Marquette Warrior: Wiretapping in Europe

Tuesday, April 11, 2006

Wiretapping in Europe

Via Ask Me Later, the story of how measures to wiretap potential terrorists are going great guns in Europe:
ROME (AP) -- In Europe, Big Brother is listening - and being allowed to hear more and more.

Since the Sept. 11 attacks and the terrorist bombings that followed in Madrid and London, authorities across the continent are getting more powers to electronically eavesdrop, and meeting less apparent opposition than President Bush did over his post-9/11 wiretapping program.

As part of a package of European Union anti-terrorism measures, the European Parliament in December approved legislation requiring telecommunications companies to retain phone date and Internet logs for a minimum of six months in case they are needed for criminal investigations.

In Italy, which experts agree is the most wiretapped Western democracy, a report to parliament in January by Justice Minister Roberto Castelli said the number of authorized wiretaps more than tripled from 32,000 in 2001 to 106,000 last year.

Italy passed a terrorism law after the July 7 subway bombings in London that opened the way for intelligence agencies to eavesdrop if an attack is feared imminent. Only approval from a prosecutor - not a judge - is required, but the material gleaned cannot be used as evidence in court.

Similar laws have been approved in France and the Netherlands or proposed elsewhere in Europe, leading to fears by some that the terrorist threat is giving authorities a pretext to abuse powers.
How does Ask Me Later describe this state of affairs? “Amazingly, European Countries Don’t Want to Get Blown Up.”

On many issues, we applaud the more libertarian political culture of the United States, and scoff at the authoritarianism that is so common in Europe. Hate speech laws are a good example of what we think wrong with Europe.

So it is tempting to say that their political culture serves them better on this issue. But we think it’s more complicated.

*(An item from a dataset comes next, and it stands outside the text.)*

Estimates for ideal, clean interfaces

Q: What does surrogate r²SCAN+rVV10 give for P21/m Ta2Se3(10-1) on P63/mmc Ti(10-11)?
A: The work of separation is 2.46 J/m².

Machine-learning estimates, not calculations

When As on Hf's site next to Si on Hf's site in HfZrO4 (Pc) (an ordered alloy) is calculated with ML-HSE06 (remark: shallow levels aren't counted), the transition level above valence band (-1/-3) is 4.76 eV. We ran estimated HSE06 on a defect pair of a silicon-for-hafnium substitution and oxygen on the hafnium site in m-HfO2 (remark: shallow levels aren't counted) and found that its transition level above valence band (-4/-5) is 5.24 eV. When a defect pair of nickel at an interstitial site and a tellurium-for-oxygen substitution in α-Al2O3 (R-3c) is calculated with ML-predicted HSE06 (remark: shallow levels aren't counted), the transition level above valence band (+4/+3) is 0.89 eV. We ran ML-predicted HSE06 on a defect pair of a sulfur-for-nitrogen substitution and a carbon-for-silicon substitution in beta-N4Si3 (P6_3/m) (remark: shallow levels aren't counted) and found that its transition level above valence band (+1/0) is 3.13 eV. We ran ML-predicted HSE06 on a defect pair of potassium at an interstitial site and a molybdenum-for-gallium substitution in beta-Ga2O3 (C2/m) (remark: shallow levels aren't counted) and found that its transition level above valence band (+3/+2) is 1.69 eV. We ran surrogate HSE06 on a defect pair of an oxygen-for-fluorine substitution and a magnesium-for-calcium substitution in alpha-CaF2 (remark: shallow levels aren't counted) and found that its transition level above valence band (+1/0) is 2.32 eV. When a defect pair of the carbon self-interstitial and substitutional lutetium in cubic diamond (C) is calculated with ML-HSE06 (remark: shallow levels aren't counted), the transition level above valence band (+3/+2) is 0.51 eV. When Na on Al's site next to Nb on Al's site in zinc-blende AlAs (F-43m) is calculated with ML-predicted HSE06 (remark: shallow levels aren't counted), the transition level above valence band (-1/-2) is 1.82 eV. We ran ML-HSE06 on a defect pair of an oxygen vacancy and a germanium-for-magnesium substitution in periclase (MgO) (remark: shallow levels aren't counted) and found that its transition level above valence band (0/-2) is 5.66 eV. We ran estimated HSE06 on a defect pair of chromium at an interstitial site and a silver-for-zinc substitution in cubic SeZn (remark: shallow levels aren't counted) and found that its transition level above valence band (0/-1) is 2.11 eV. We ran surrogate HSE06 on As on O's site next to interstitial Ni in anatase TiO2 (I41/amd) (remark: shallow levels aren't counted) and found that its transition level above valence band (+8/+7) is 0.85 eV. We ran ML-HSE06 on a defect pair of a titanium-for-aluminum substitution and an arsenic-for-nitrogen substitution in w-AlN (remark: shallow levels aren't counted) and found that its transition level above valence band (+3/+2) is 0.22 eV.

We think the case for wiretapping people communicating with suspected terrorists is so good that even the American political culture tolerates it and accepts it. Then why the huge uproar over Bush’s policies? Simple partisan politics. If you are Russ Feingold, you can appeal to your party’s leftist core by attacking Bush on this issue. If you are the mainstream media, you can give Bush grief by creating a huge amount of flack, even though you know that, in the end, what he did was reasonable.

So while Europe has had rational politics, the U.S. has had the irrational politics of Bush-hating.